Three emerging trends in Africa


• On the back of poor world commodity prices, investment flows into new projects have slowed in commodity-dependent economies such as those of Zambia and Angola. The regions that are now seeing strong development growth are Central, East and South-East Africa, mainly since these economies are not as heavily dependent on the commodity markets.

• Whereas some mega-projects are financed by government, such as Botswana, which finances most of its own projects from diamond mining revenue, public-private partnerships (PPPs) are increasingly being sought for infrastructure projects. The success of South Africa's PPP renewable energy programme has been a catalyst for similar solutions in other countries, particularly in Kenya and Ethiopia.

• The two major sectors in which mega-projects are taking place are the energy sector and transport infrastructure, especially road and rail projects. These are currently the primary drivers of growth in Central, East and South-East Africa. There has been an influx of global construction companies working on mega-infrastructure projects in these sectors, some of which are valued at up to R70-billion (over a number of years).

Regional development


For example, there are several regional development corridors running out of Tanzania currently under construction:

• The TAZARA Development Corridor, aimed at rehabilitating and upgrading road and rail infrastructure and linking 1970km from the Ndola copper belt to the port of Dar es Salaam via northern Malawi

• The Mtwara Development Corridor, aimed at linking the southern regions of Tanzania with Malawi and Zambia across Lake Nyasa and north-eastern Mozambique

• The Nacala Development Corridor, aimed at linking by 1,033km of road the port of Nacala in north-eastern Mozambique and Chipata in south-eastern Zambia.

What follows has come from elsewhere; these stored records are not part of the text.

formula & space group & method & lowest zone-center optical phonon frequency (negative if imaginary) [cm-1] \\
\hline
rhombohedral Fr$_{3}$Na$_{2}$AgSbP & R3m, rhombohedral & PET-MAD-S 1.6 (machine-learned potential) & -27.52 \\
Mo3NbCN2 & Imm2 & PET-OMat-S (machine-learned potential) & 64.52 \\
monoclinic PbHg$_{3}$TeSe$_{3}$ & Cm, monoclinic & PET-OMat-S+D3(BJ) (machine-learned potential) & 10.24 \\
rhombohedral ZnInBiTe & R3m, rhombohedral & PET-OMAD-S (machine-learned potential) & 29.36 \\
PdNi2InSb & P3m1 & MACE-MPA-0 (machine-learned potential) & 73.08 \\
trigonal FeCo$_{9}$Pt$_{2}$ & P3m1, trigonal & EAM (force field) & 27.70 \\
cubic ScAuLiAl & F-43m, cubic & PBEsol & 176.2 \\
rhombohedral Pt$_{2}$Cu$_{4}$Al & R3m, rhombohedral & EAM (force field) & 34.58 \\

Q: What does HISS+SOC give for a (001)-oriented surface of barium molybdate (BaMoO<sub>4</sub>) in P2<sub>1</sub>/m, monoclinic (14.9 Å thick film)?
A: The ionization potential is 7.3 eV.

Task: estimate the r²SCAN+D3(BJ) result for Ba substituting for Fr (next to 3 Cl and 3 H) in Fr3HCl2 in P-3m1 (1 in 12) (remark: doubtful: the cell, or its vacuum, may be too small for this result).
Answer: substitution energy 0.1 eV

Q: What does SevenNet-0 (machine-learned potential) give for Ag<sub>2</sub>HgGeSe<sub>4</sub> in I-42m, tetragonal?
A: The bulk modulus is 45 GPa.

Task: estimate the GGA-PBEsol result for a germanium substitutional on carbon (site 1 of 6) in Nb<sub>2</sub>WSi<sub>3</sub>C<sub>6</sub> in P3m1, trigonal (site fraction 1/24).
Answer: density of states within about 0.4 eV of the Fermi level 0.286 states/eV per atom

Task: estimate the HSE result for Nb<sub>6</sub>Ni<sub>7</sub>(10-11) surface in R-3m, rhombohedral (12.4 Å thick film).
Answer: work function 4.1 eV

Task: estimate the r²SCAN result for PbMn<sub>2</sub>Cl<sub>6</sub>(11-20) surface in P-31m, trigonal (6.4 Å thick film).
Answer: calculated band gap 3.1 eV

Q: What does GGA-PBEsol give for Hg6TeS5 in P1?
A: The electron effective mass is 0.72 m_e.

Task: estimate the GGA-PBEsol result for In<sub>3</sub>Te(001) surface in Pnma, orthorhombic (16.1 Å thick film).
Answer: surface energy 0.3 J/m2

Task: estimate the GGA-PBEsol result for a neutral copper-on-gold antisite in ZrAuCu<sub>4</sub> in F-43m, cubic (24-atom simulation cell).
Answer: density of states within about 0.4 eV of the Fermi level 0.453 states/eV per atom

Q: What does SevenNet-l3i5 (machine-learned potential) give for Ti<sub>4</sub>CrN<sub>4</sub> in I4/m, tetragonal?
A: The volume is 10 Å³/atom.

Q: What does r²SCAN+SOC give for CaPtCuGa<sub>2</sub>(100) surface in P4/nmm, tetragonal (8.5 Å thick film) (remark: doubtful: it includes the strain energy of another functional's geometry)?
A: The surface energy is 1.1 J/m2.

Task: estimate the r²SCAN+rVV10 result for V<sub>2</sub>Ti<sub>2</sub>O<sub>7</sub> in P-1, triclinic (remark: doubtful: it includes the strain energy of another functional's geometry).
Answer: formation energy -3.0 eV/atom

Q: What does PBEsol+D3 give for the (100) surface of CsCdInP2 in C2/m (20.5 Å film)?
A: The ionization potential is 3.6 eV.

Task: estimate the r²SCAN result for YZr2Ga9 in P4/mmm.
Answer: lattice constant a 4.144 Å and lattice constant c 12.38 Å

Task: estimate the GGA-PBEsol result for Au<sub>8</sub>Ge(110) surface in I4/mmm, tetragonal (6.2 Å thick film).
Answer: surface energy 1.1 J/m2

Task: estimate the r²SCAN result for the (010) surface of MgZn3SeTe3 in Cm (6.4 Å film).
Answer: surface energy 0.3 J/m2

In Botswana, large infrastructure development projects include:

• The Trans-Kalahari Corridor Project, a road and rail development linking Namibia, Mozambique and South Africa through Botswana

• The Kazungula Bridge Project, an expansion of the Kazungula bridge to handle north-south road and rail traffic into Zambia and relieve pressure on the Beit Bridge border post.

©ximagination via 123RF

Tailored specialist insurance


These are but two countries that have embarked on huge infrastructure development drives. Providing specialist insurance to projects such as these is no mean feat, however. To ensure long-term sustainability in what has become an overtraded market, providers must have an in-depth understanding of the risks involved and be equipped with extensive knowledge and experience.

Convenience and appropriate risk identification are vital when placing cover for mega-projects. Projects of this size are extremely complex - cover may be required for public liability, professional indemnity, marine insurance, contract works, project delays, assets, travel insurance, aviation insurance and riot cover, for example. And clients don't necessarily want to deal with a number of different insurance parties and risk gaps in cover. A further complication is the varying needs of financiers and the state-owned entities sponsoring these projects.

Boosting the local market


A challenge for specialist insurers in South Africa and further afield across the continent is that many of the specialist insurance placements for large projects are currently taken by offshore syndicates, to the detriment of the local market. To develop local economies, we need premium to remain in these countries.

The growth potential for specialist lines of insurance across Africa is decidedly optimistic. But to capitalise on these opportunities, local insurance providers need to become truly African companies. Regional trade partnerships between countries are on the increase, and specialist insurers need to provide solutions taking into account this trend toward cross-border collaboration.

On the other hand they also need to be able to offer highly tailored solutions. What is needed are underwriting managers who are experts in their respective fields, who have the necessary technical knowledge, and who have a keen focus on entrepreneurial and big-thinking ideas.